The temptation for private-equity fund managers is that they have large amounts of “dry powder” built up in existing funds and their limited partners are anxious for healthy returns. At the same time, U.S. banks are easing lending standards and loosening terms for corporate loans, according to the Federal Reserve’s latest Senior Loan Officer Survey.

Taurie Zeitzer, a partner at Kirkland & Ellis, said the law firm saw more “covenant-lite” deals in 2012 than it did in 2007. “If a deal comes to market with covenants, people wonder what’s wrong with it,” said Mark Anderson, a managing director at GTCR.

The danger is that loose debt markets push up enterprise values more than they should, said Kevin Feinblum, a principal at Advent International. That can create a “perverse environment,” where the size of the loan a bank is willing to commit to affects how much the acquirer is willing to pay. “Just the fact that debt may be available doesn’t make a deal any better,” said Feinblum.

Said Adam Reinmann, a principal at Onex: “All of us are trying to buy businesses with a reasonable margin of safety. We price and value businesses so that not everything has to go right to make money. But valuations may have already gotten ahead of themselves.”

An example is China. Andy Rice, a senior vice president at The Jordan Co., said his firm has done 30 deals in China in the past few years. But that pace may slow, because Chinese investors have amassed massive funds in renminbi and are, in Rice’s opinion, overpaying for target companies. “They’re paying 10 times to 12 times EBITDA [earnings before interest, taxes, depreciation, and amortization]; we pay 4 times to 6 times,” he said. “We’re waiting for rational behavior to come back to the market.”

There are other elements that may keep financial sponsors from making the mistakes they did in 2005 to 2007. For one, limited partners are watching their private-equity partners’ investment performance more closely. Raising new funds, for example, is more time-consuming than it has ever been, said Jeffrey Barber, a managing director at TA Associates.

“LPs are asking more questions, and it’s increasingly difficult to get investors in at the early stages,” said Barber. “Some investors say they would rather see [the fund managers] do a couple of deals first.”

Second, while there is plenty of deal flow from private-equity funds trying to 1) exit investments they have held for seven or eight years and 2) put money to work before a fund’s life expires, corporate buying and divestiture activity is down.

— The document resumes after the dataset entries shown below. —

Calculated properties

Formula, Symmetry, System, observed, Method, Result
δ-NbN, -, -, bulk modulus 319 GPa (on a polycrystal), GGA-PBE, bulk modulus B_0 309 GPa
Cu2GaAlO4, "P-3m1, No. 164", -, -, GGA-PBEsol, a-axis lattice constant 2.912 Å; lattice constant c 11.37 Å; crystallographic density D_x 5.726 g cm⁻³; average nearest-neighbor distance ⟨d_NN⟩ 1.875 Å
ordered Hf0.75Zr0.25O2, "P-4m2, No. 115", -0.75% equibiaxial strain in (100), -, GGA-PBEsol, m_e* 0.90 m_0
Al6As2PSb3, "Cm, No. 8", under +1.5% shear between [100] and [010], -, GGA-PBEsol, average nearest-neighbor distance ⟨d_NN⟩ 2.480 Å; shortest P–neighbor distance in the first coordination shell 2.386 Å; first-shell P bond distance (max.) 2.455 Å
CuZnS2, "P3m1, No. 156", -, -, GGA-PBEsol, elastic stiffness c13 59.21 GPa; elastic stiffness c33 157.8 GPa; elastic stiffness c44 21.77 GPa
HgTe, "F-43m, No. 216", -, melting point 686 °C, r²SCAN, m.p. 813.8 K
4H-ZnS, P63mc, -2.25% biaxial strain in the (0001) plane, -, PBE+D3(BJ), E(ε) − E(0) 8.710 meV per atom; avg. in-plane stress (+ = tension) -3.347 GPa
Fe9CoPtPd, "Pm, No. 6", -, -, PET-OMat-S (machine-learned potential), lowest zone-center optical phonon frequency (negative if imaginary) 70.79 cm⁻¹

First-principles data

| compound | method | remark | C-Si distance in the transition state (breaking bond) [Å] | magnitude of the transition state's imaginary frequency (rigid slab) [cm-1] | net Bader charge on the adsorbate in the transition state [e] | zero-point correction to the forward barrier [eV] |
|---|---|---|---|---|---|---|
| SiHCH3* → CH3* + SiH* on Si-terminated TaSi2(10-12) | rev-vdW-DF2 | - | 2.44 | 148 | -0.38 | -0.03 |
| SiI3CH2CHCH2* decomposition to CH2CHCH2* + SiI3* on an Si-terminated MnP-type RhSi(011) slab with axes labelled so that b < a < c | rev-vdW-DF2 | a reactant or product has no intact minimum | 2.43 | 204 | -0.82 | -0.05 |
| reaction SiC* → C* + Si* on Si-terminated tetragonal WSi2(112) | rev-vdW-DF2 | the surface itself rearranges | 2.82 | 143 | -1.78 | -0.02 |
| the reaction SiICH3* → CH3* + SiI* on Si-terminated NbSi2(10-12) | rev-vdW-DF2 | the surface itself rearranges | 2.25 | 251 | -0.50 | -0.03 |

Strategic buyers — through which private-equity sellers tend to generate the best returns — are scarce. “I’ve been surprised that there haven’t been more corporate buyers and shocked that there wasn’t a strategic bid for Heinz,” said Bob Juneja, senior managing director of Irving Place Capital.

On the sell side, “there is still reluctance on the part of companies to sell businesses earning a reasonable return when they are sitting on so much cash,” said Onex’s Reinmann. “They are hesitant to sell, and sit on more cash.”

Still, some fund managers are optimistic about closing deals in 2013. Thirty-six percent of the more than 100 private-equity fund managers surveyed by BDO USA last quarter said they expected to close more than four new deals in the subsequent 12 months, compared with 7% who expected to do so a year ago.

Still, private-equity firms are a long way from being in a state of overexuberance, when pricing and leverage begin to diverge from reality, says Oaktree’s Marks. “We haven’t reached the extremes that [Warren Buffett] would call nutty.”